In a lot of the countries in the East the husband is considered to be the god of the house who demands absolute obedience, respect, and is free to do as he pleases. Almost every Eastern woman has the experience of not being able to choose her own life path because their fathers or husbands have taken over the role of God and have abused authority for their own selfish aims. They lead a life of forgetfulness because they fear the displeasure of authority and the abuse that the authority dishes out to control others.
So when you have this great fear of displeasing authority figures, you also believe that there is a possibility of getting their good pleasure if you just are a little more obedient or perfect in your life, if you just conform to their wishes a little more, if you just work harder to make them proud of you. So whether you are seeking the good pleasure of authority or you have turned away completely from authority in disgust, the result will be the loss of memory of who you truly are. It is even worse for the abusive authority themselves because they have absolutely no clue of who they really are. In many cases it turns your memory away from spiritual communication because spiritual communication like a dream is associated with bad authority.

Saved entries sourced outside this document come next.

Tetragonal TaVIr6Al4 from first principles

TaVIr6Al4 was modelled from TaIr3Al2 (P4/mmm) by replacing 50% of the Ta by V in an ordered pattern.

Method
Our DFT code relaxed the cell in r2SCAN, with our DFT code's soft PAW datasets, plane waves to 500 eV, Gaussian smearing of 0.1 eV. A copy was also relaxed with the hybrid HSE06 (our DFT code) and PBEsol (our DFT code).

Computing times, on virtual CPUs of a shared AMD EPYC server
Method | k-points | One run
r2SCAN (our DFT code) | 8×8×8 | 81 s on 1 CPU
r2SCAN (VASP) | 8×8×8 | not given
PBEsol (our DFT code) | 8×8×8 | 48 s on 1 CPU
r2SCAN+D3(BJ)-ATM (our DFT code) | 8×8×8 | 45 s on 1 CPU
HSE06 (our DFT code) | 8×8×8 | 49 s on 16 CPUs
HISS (our DFT code) | 8×8×8 | 39 s on 16 CPUs
PBEsol+DMFT (w2dynamics) | 8×8×8 | not given
One run is the wall time to compute the 12-atom cell from scratch, at fixed geometry with those k-points, plus any analysis of its bands, orbitals and charges, which differs between methods. DMFT's k-points and times are for primitive cells, which can have fewer atoms, and one run covers its bands and all the iterations of its loop.

Bulk TaVIr6Al4 was computed without spin, since parallel spins gain little or nothing in it. At its relaxed geometry under PBEsol, an antiparallel start keeps its moments and ends about 5 meV per magnetic atom lower, which may be the k-mesh's error, so whether it is magnetic is left open. HSE06 tends to make a metal's bands too wide and its moments too large, so a GGA is often nearer to measurement. The density of states is a broadened average over interpolated bands, and can be 20% or more from the value at the Fermi level itself.

Properties
Property | r2SCAN | HSE06 | PBEsol
Formation energy (eV/atom) | −0.916 | −1.029 | −0.820
Volume per atom (Å³) | 13.87 | 13.77 | 13.77
Bulk modulus (GPa) | n/a | n/a | 265
Density of states within 0.4 eV of E_F (states/eV per atom) | 0.35 | 0.25 | 0.37
Shear modulus (GPa) | n/a | n/a | 143
Debye temperature from elasticity (K) | n/a | n/a | 426

It has no band gap in r2SCAN, and the states at the Fermi level are mainly V d and Ir d. It has none in HSE06 or HISS either. Dynamical mean-field theory (PBEsol+DMFT in w2dynamics; U = 4.9 eV and J = 0.64 eV on V d) describes the paramagnet at 600 K. Such results depend on U and J. The paramagnet is a Fermi liquid. It has a mass enhancement of 1.3 and no large unscreened d moment.

Stability
At 0 K, r2SCAN finds no imaginary vibration at the zone centre. Its r2SCAN energy of mixing from TaIr3Al2 and VIr3Al2 in the P4/mmm structure is −5 meV/atom.

Structure
The crystal is tetragonal (I4/mmm). Its primitive cell in extended XYZ format, in Å:
12
Lattice="-2.8906 2.8906 0 -2.8906 -2.8906 0 2.8906 0 9.9628" pbc="T T T"
Al 0 0 3.398
Al -2.891 0 3.41
Al 0 0 6.553
Al -2.891 0 6.564
V 0 0 0
Ta -2.891 0 0
Ir -1.445 -1.445 4.981
Ir -1.445 1.445 4.981
Ir -1.445 -1.445 1.845
Ir -1.445 1.445 1.845
Ir -1.445 -1.445 8.118
Ir -1.445 1.445 8.118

Cs2AuYI6 (P4/mmm)

Cs2AuYI6 was built from Cs2AuInI6 (P4/mmm; itself made from CsPbI3 by substitution) by replacing In by Y.

Method
VASP relaxed the cell in r2SCAN, with PBE PAW potentials (Y_sv, I, Cs_sv, Au), a 450 eV cutoff, Gaussian smearing of 0.1 eV. A copy was also relaxed with PBE (VASP) and the machine-learned potential MACE-MPA-0.

Computing times, on virtual CPUs of a shared server
Method | k-points | One run
r2SCAN (VASP) | 5×5×3 | 5.8 min on 2 CPUs
PBE (VASP) | 5×5×3 | 3.1 min on 1 CPU
MACE-MPA-0 | n/a | under 1 s on 1 CPU
One run is the wall time to compute the 10-atom cell from scratch, at fixed geometry with those k-points, plus any analysis of its bands, orbitals and charges, which differs between methods.

A machine-learned potential finds that this structure, once disturbed, distorts and gains at least 65 meV per atom. The density of states is a broadened average over interpolated bands, and can be 20% or more from the value at the Fermi level itself. The orbitals' densities at the program's own Fermi level add up to more than the r2SCAN density of states. Two such values in three are over 10% too low, and some by half. In a related crystal, the density of states at E_F still moved on a denser k-mesh. The formation energy's elemental references include the I2 molecule.

Structure
The crystal is tetragonal (P4/mmm). Its primitive cell in POSCAR format:
Cs2AuYI6
1.0
5.9418 0 0
0 5.9418 0
0 0 12.9911
Y I Cs Au
1 6 2 1
Direct
0 0 0
0 0.5 0
0.5 0 0
0 0 0.2297
0 0.5 0.5
0.5 0 0.5
0 0 0.7703
0.5 0.5 0.2986
0.5 0.5 0.7014
0 0 0.5

Properties
Method | Formation energy (eV/atom) | Volume per atom (Å³) | Bulk modulus (GPa) | Density of states at E_F (states/eV per atom)
r2SCAN | −1.461 | 45.86 | n/a | 0.07
PBE | −1.264 | 47.96 | n/a | 0.07
MACE-MPA-0 | −1.307 | 47.45 | 12 | n/a

It has no band gap in r2SCAN, and the states at the Fermi level are mainly I p and Au d.

Stability
At 0 K, MACE-MPA-0 finds it unstable, with imaginary vibration in a supercell of 40 atoms (down to 103i cm⁻¹).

Crystal record: Al5InAs4Sb2 (C222)

Al5InAs4Sb2 was built from Ga3As2Sb (I-4m2; itself made from GaAs by substitution) by replacing Ga by In, then replacing 83.3% of the In by Al in an ordered pattern.

The geometry is from PBEsol (VASP, 450 eV cutoff) under symmetry constraints. Values from the machine-learned potential SevenNet-l3i5 follow a separate relaxation.

Computing times, on virtual CPUs of a shared server
Method | k-points | One run
PBEsol (VASP) | 4×4×4 | 1.9 min on 1 CPU
SevenNet-l3i5 | n/a | under 1 s on 1 CPU
One run is the wall time to compute the 12-atom cell from scratch, at fixed geometry with those k-points, plus any analysis of its bands, orbitals and charges, which differs between methods.

data_Al5InAs4Sb2
_symmetry_space_group_name_H-M 'C222'
_symmetry_Int_Tables_number 21
_cell_length_a 5.909
_cell_length_b 17.719
_cell_length_c 5.909
_cell_angle_alpha 90
_cell_angle_beta 90
_cell_angle_gamma 90
loop_
_atom_site_label
_atom_site_fract_x
_atom_site_fract_y
_atom_site_fract_z
Al1 0 0 0
In1 0 0.5 0.5
Al2 0 0.3393 0
Al3 0 0.1586 0.5
As1 0.2394 0.0831 0.2376
Sb1 0.25 0.25 0.7451

In has 4 As at 2.63 Å.

Property | Method and value
Band gap (eV) | PBEsol gives 0.89
Formation energy (eV/atom) | PBEsol gives −0.264, SevenNet-l3i5 gives −0.329
Volume per atom (Å³) | PBEsol gives 25.78, SevenNet-l3i5 gives 26.94
Bulk modulus (GPa) | SevenNet-l3i5 gives 58
Harmonic-mean electron mass (m_e) | PBEsol gives 0.105
Harmonic-mean hole mass (m_e) | PBEsol gives 0.21

In PBEsol the gap is direct in this ordered cell; the valence edge is mainly Sb p and As p; the conduction edge is mainly As s and Al s.

At 0 K, SevenNet-l3i5 finds no imaginary vibration in a supercell of 48 atoms. Its PBEsol energy of mixing from In3As2Sb and Al3As2Sb in the I-4m2 structure is +8 meV/atom.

Crystal record: Pd9ZnBi2 (P4/mmm)

The starting structure is a calculated one from the Alexandria database (agm005869961).

r2SCAN: meta-GGA DFT (our DFT code), gave the structure
PBEsol: plane-wave DFT (our DFT code), relaxed for itself
PET-MAD-S 1.6: machine-learned potential, relaxed for itself
HSE06: hybrid DFT (our DFT code), relaxed for itself

Computing times, on virtual CPUs of a shared AMD EPYC server
Method | k-points | One run
r2SCAN (our DFT code) | 8×8×3 | 72 s on 1 CPU
r2SCAN (VASP) | 8×8×3 | not given
PBEsol (our DFT code) | 8×8×3 | 55 s on 1 CPU
r2SCAN-L (VASP) | 8×8×3 | not given
r2SCAN+D3(BJ)+SOC (our DFT code) | 8×8×3 | 78 s on 2 CPUs
HSE06 (our DFT code) | 8×8×3 | 44 s on 8 CPUs
PET-MAD-S 1.6 | n/a | under 1 s on 1 CPU
One run is the wall time to compute the 12-atom cell from scratch, at fixed geometry with those k-points, plus any analysis of its bands, orbitals and charges, which differs between methods.

HSE06 tends to make a metal's bands too wide and its moments too large, so a GGA is often nearer to measurement. The density of states is a broadened average over interpolated bands, and can be 20% or more from the value at the Fermi level itself.

data_Pd9ZnBi2
_symmetry_space_group_name_H-M 'P4/mmm'
_symmetry_Int_Tables_number 123
_cell_length_a 4.039
_cell_length_b 4.039
_cell_length_c 11.986
_cell_angle_alpha 90
_cell_angle_beta 90
_cell_angle_gamma 90
loop_
_atom_site_label
_atom_site_fract_x
_atom_site_fract_y
_atom_site_fract_z
Zn1 0.5 0.5 0
Pd1 0 0 0
Pd2 0 0.5 0.5
Pd3 0 0 0.3322
Pd4 0 0.5 0.1538
Bi1 0.5 0.5 0.3195

At 0 K, PBEsol finds no imaginary vibration at the zone centre.

Property | Method and value
Formation energy (eV/atom) | r2SCAN gives −0.295, PBEsol gives −0.300, PET-MAD-S 1.6 gives −0.294, HSE06 gives −0.466
Bulk modulus (GPa) | PBEsol gives 164, PET-MAD-S 1.6 gives 132
Density of states within 0.4 eV of E_F (states/eV per atom) | r2SCAN gives 0.47, PBEsol gives 0.48, HSE06 gives 0.30
Shear modulus (GPa) | PBEsol gives 52, PET-MAD-S 1.6 gives 43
InSb3Se2Te4 (R3m)

This crystal was built from BiSb3Se2Te4 (R3m; itself made from BiSb3Te6 by substitution) by replacing Bi by Sc, then replacing Sc by In.

Method
We optimised the atoms and lattice with plane-wave PBE+D3(BJ) in VASP, keeping the symmetry. For comparison we relaxed it with the machine-learned potential SevenNet-0+D3(BJ).

Computing times, on virtual CPUs of a shared server
Method | k-points | One run
PBE+D3(BJ) (VASP) | 8×8×8 | 3.3 min on 12 CPUs
SevenNet-0+D3(BJ) | n/a | under 1 s on 1 CPU
One run is the wall time to compute the 10-atom cell from scratch, at fixed geometry with those k-points, plus any analysis of its bands, orbitals and charges, which differs between methods.

Structure
The crystal is trigonal (R3m). Its primitive cell in fractional coordinates:
a, b, c = 4.191, 4.191, 19.359 Å; α, β, γ = 96.21°, 96.21°, 60°
Se 0.8926 0.8926 0.6779
Se 0.1096 0.1096 0.3287
Sb 0.2985 0.2985 0.8956
Sb 0.7014 0.7014 0.1042
Sb 0.2004 0.2004 0.6012
Te 0.3982 0.3982 0.1947
Te 0.6014 0.6014 0.8043
Te 0.9998 0.9998 0.9993
Te 0.4994 0.4994 0.4984
In 0.7986 0.7986 0.3957

In has 3 Se at 2.74 and 3 Te at 3.12 Å.

Stability
At 0 K, SevenNet-0+D3(BJ) finds no imaginary vibration in a supercell of 40 atoms.

Properties
Property | Method and value
Formation energy (eV/atom) | PBE+D3(BJ) gives −0.210, SevenNet-0+D3(BJ) gives −0.253
Volume per atom (Å³) | PBE+D3(BJ) gives 29.21, SevenNet-0+D3(BJ) gives 29.23
Bulk modulus (GPa) | SevenNet-0+D3(BJ) gives 43

It has no band gap in PBE+D3(BJ).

Ga3In4As3Sb4 (Imm2)

Ga3In4As3Sb4 was modelled from Ga3Al4As3Sb4 (Imm2; itself made from AlSb by substitution) by replacing Al by In.

How was it computed?
Structure relaxed by r2SCAN in our DFT code. Also run on that structure: the hybrid HSE06 (our DFT code). Relaxed separately: PBEsol (our DFT code) and the machine-learned potential PET-OMat-S.

Computing times, on virtual CPUs of a shared Intel Xeon server
Method | k-points | One run
r2SCAN (our DFT code) | 6×6×6 | 6.8 min on 8 CPUs
r2SCAN (VASP) | 6×6×6 | not given
PBEsol (our DFT code) | 6×6×6 | 3.2 min on 4 CPUs
SCAN+rVV10 (VASP) | 6×6×6 | not given
r2SCANh (our DFT code) | 4×4×4 | 5.3 min on 8 CPUs
HSE06 (our DFT code) | 6×6×6 | 6.2 min on 16 CPUs
PET-OMat-S | n/a | under 1 s on 1 CPU
One run is the wall time to compute the 14-atom cell from scratch, at fixed geometry with those k-points, plus any analysis of its bands, orbitals and charges, which differs between methods.

Spin-orbit coupling is left out of the properties listed below, though the crystal holds Sb.

What does the calculation predict?
Band gap (eV): r2SCAN gives 0.00, HSE06 gives 0.19, PBEsol gives 0.00
Formation energy (eV/atom): r2SCAN gives −0.283, PBEsol gives −0.129, PET-OMat-S gives −0.164
Volume per atom (Å³): r2SCAN gives 29.57, PBEsol gives 29.22, PET-OMat-S gives 30.76
Bulk modulus (GPa): PET-OMat-S gives 44

It has no band gap in r2SCAN.

What is known of its stability?
At 0 K, PET-OMat-S finds no imaginary vibration in a supercell of 56 atoms.

Where are the atoms?
The crystal is orthorhombic (Imm2). Its primitive cell in fractional coordinates:
a, b, c = 4.37, 4.378, 21.859 Å; α, β, γ = 95.75°, 84.26°, 90°
In 0.8592 0.1408 0.2816
In 0.7089 0.2911 0.5823
In 0.1391 0.8609 0.7217
In 0.5696 0.4304 0.8607
Ga 0.0044 0.9956 0.9912
Ga 0.4343 0.5657 0.1313
Ga 0.284 0.716 0.4319
As 0.6741 0.8259 0.6518
As 0.1044 0.3956 0.7911
As 0.5346 0.9654 0.9308
Sb 0.9694 0.5306 0.0611
Sb 0.3995 0.1005 0.2011
Sb 0.8191 0.6809 0.3618
Sb 0.2492 0.2508 0.5015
Crystal record: InCuSe (Cmme)

InCuSe was built from InCuO (Cmme; itself made from Cu2O by substitution) by replacing O by Se.

How was it computed?
Structure relaxed by LDA in the program VASP. Relaxed separately: the machine-learned potential SevenNet-l3i5.

Computing times, on virtual CPUs of a shared server
Method | k-points | One run
LDA (VASP) | 6×6×8 | 7 min on 1 CPU
rSCAN (VASP) | 6×6×8 | 5.5 min on 8 CPUs
SevenNet-l3i5 | n/a | under 1 s on 1 CPU
One run is the wall time to compute the 6-atom cell from scratch, at fixed geometry with those k-points, plus any analysis of its bands, orbitals and charges, which differs between methods.

The cell's proportions changed by 58% as it relaxed. A machine-learned potential finds that this structure, once disturbed, distorts and gains at least 152 meV per atom. The density of states is a broadened average over interpolated bands, and can be 20% or more from the value at the Fermi level itself.

Where are the atoms?
The crystal is orthorhombic (Cmme). Its primitive cell in POSCAR format:
InCuSe
1.0
5.1748 -2.8035 0
5.1748 2.8035 0
0 0 5.8502
Se Cu In
2 2 2
Direct
0.25 0.75 0.2062
0.75 0.25 0.7938
0.5 0.5 0.5
0 0 0.5
0.5 0 0
0 0.5 0

What is known of its stability?
At 0 K, SevenNet-l3i5 finds it unstable, with imaginary vibration at the zone centre (down to 27i cm⁻¹). In LDA it is unstable against its elements.

What does the calculation predict?
Property | Method and value
Formation energy (eV/atom) | LDA gives 0.138, SevenNet-l3i5 gives 0.008
Volume per atom (Å³) | LDA gives 28.29, SevenNet-l3i5 gives 32.14
Density of states at E_F (states/eV per atom) | LDA gives 0.25
Highest phonon at Γ (cm⁻¹) | SevenNet-l3i5 gives 305

It has no band gap in LDA.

Magnetic moments of LiCr3Mn2O8 (R-3m)

The starting structure is that of LiV3Zn2O8 (C2/m), with V replaced by Cr, and Zn replaced by Mn.

VASP relaxed the atoms and the lattice in PBE+U, with PBE PAW potentials (Li_sv, O, Cr_pv, Mn_pv), a 520 eV cutoff, Gaussian smearing of 0.05 eV, U = 3.7 eV on Cr d, U = 3.9 eV on Mn d and 5×5×5 k-points along the computed cell's own vectors. r2SCAN was run once at that geometry, with no U, from the same starting spins. Its potential for Cr has the 3p shell in the core. The spins are collinear and spin–orbit coupling is left out, so no moment has an orbital part. An atom's moment is the part within a sphere round it, so the atoms' moments needn't add up to the cell's. In a test, such moments on V to Ni lay typically 0.2 to 0.4 μB from measured ordered moments. In a test, a search of spin orders like the one below ended with antiparallel spins for three in four known antiferromagnets, and with parallel ones for seven in eight ferromagnets.

Computing times, on virtual CPUs of a shared Intel Xeon server
Method | k-points | Work | Runs | Total CPU time
PBE+U (VASP) | 5×5×5 | 1 cell of 14 atoms, relaxed | 7 | 2.9 h
r2SCAN (VASP) | 5×5×5 | 1 cell of 14 atoms, fixed geometry | 1 | 16 min
A total includes any relaxation, mostly from another method's geometry, and further runs for band edges, spin states, other properties or references, whose cells and meshes can differ.

In a metal, r2SCAN tends to overstate moments. The PBE+U formation energy is against the pure elements, each relaxed by the same method but with no U on Cr or Mn. It includes the fitted corrections of Wang et al. (2021) that the Materials Project uses: −0.687 eV for each O, −1.999 eV for each Cr and −1.668 eV for each Mn. In a test on known compounds, such values lay typically 0.05 eV per atom from measured enthalpies, and over 0.18 in one case of ten. It doesn't show whether the crystal is stable against other compounds.

The crystal is trigonal (R-3m). Its 14-atom cell in POSCAR format:
LiCr3Mn2O8
1.0
5.217 -2.9915 0.0036
5.217 2.9915 0.0036
-3.5051 0 4.8868
Li O Cr Mn
1 8 3 2
Direct
0.5 0.5 0.5
0.2602 0.2602 0.7398
0.7398 0.7398 0.2602
0.2531 0.7118 0.7469
0.7469 0.2882 0.2531
0.7469 0.7469 0.7118
0.2882 0.7469 0.2531
0.7118 0.2531 0.7469
0.2531 0.2531 0.2882
0.5 0.5 0
0 0.5 0.5
0.5 0 0.5
0.8802 0.8802 0.1198
0.1198 0.1198 0.8802

Spin moments in μB, in the same order of atoms:
PBE+U: 0.00 −0.02 −0.02 −0.12 −0.12 −0.12 −0.12 −0.12 −0.12 2.82 2.82 2.82 4.38 4.38
r2SCAN: 0.00 0.02 0.02 −0.05 −0.05 −0.05 −0.05 −0.05 −0.05 2.73 2.73 2.73 4.21 4.21

Net spin moment of the 14-atom cell: PBE+U gives 17.00 μB, r2SCAN gives 17.00 μB
Formation energy: PBE+U gives −2.181 eV/atom
Volume: PBE+U gives 10.90 Å³ per atom

In PBE+U the state given has parallel spins, and no gap or one of under 0.1 eV. Its spins started with sizes of 4 μB on Cr and 5 μB on Mn. The crystal was first relaxed from a start with parallel spins, and two other patterns of signs were then tried at that geometry. The first state is the one given. The nearest other had antiparallel spins that cancel, and lay 98 meV per atom of Cr or Mn above it. An order that wasn't tried may lie lower. The relaxation kept the symmetry of the atoms and their starting spins. Any distortions of under 0.02 Å were then averaged out. The crystal started in the space group C2/m and ended in R-3m.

3. The answer is reflection or meditation. The biggest fear that abusive authority figures have is when people begin to ask questions. In my experience in the American military questioning was considered a sin. Disobeying an order was the same as treason punishable by death. It is how American soldiers justified killing innocent women and children at My Lai in Vietnam. As soon as you begin reflection by asking questions, your memory starts returning. I am pretty certain that most memory problems in the world have something to do with the fear of authority. But if, for instance, you were a soldier in the trenches in World War 1 or in the jungles of Vietnam, every part of you will be about trying to forget rather than having you remember. The memories just bring up pain so you push the memory of the horrors down and try to forget them. They don’t leave.
The first reflection question is always what am I feeling right now. If you have not done a lot of reflecting, the first feeling will always be fear of displeasing authority. When you know what you are feeling (most people do not know what they are feeling), then it begs the next question. Why am I feeling this way? Reflection means being curious, wondering. Remembering your dreams is equivalent to remembering how you are feeling. When you can remember your own feelings at any moment and be with them, then you can begin remembering who you are and where you are headed. When you cannot remember things like a dream, you can begin to ask questions like who does not want me to question them. It will take you on a wonderful journey of discovery.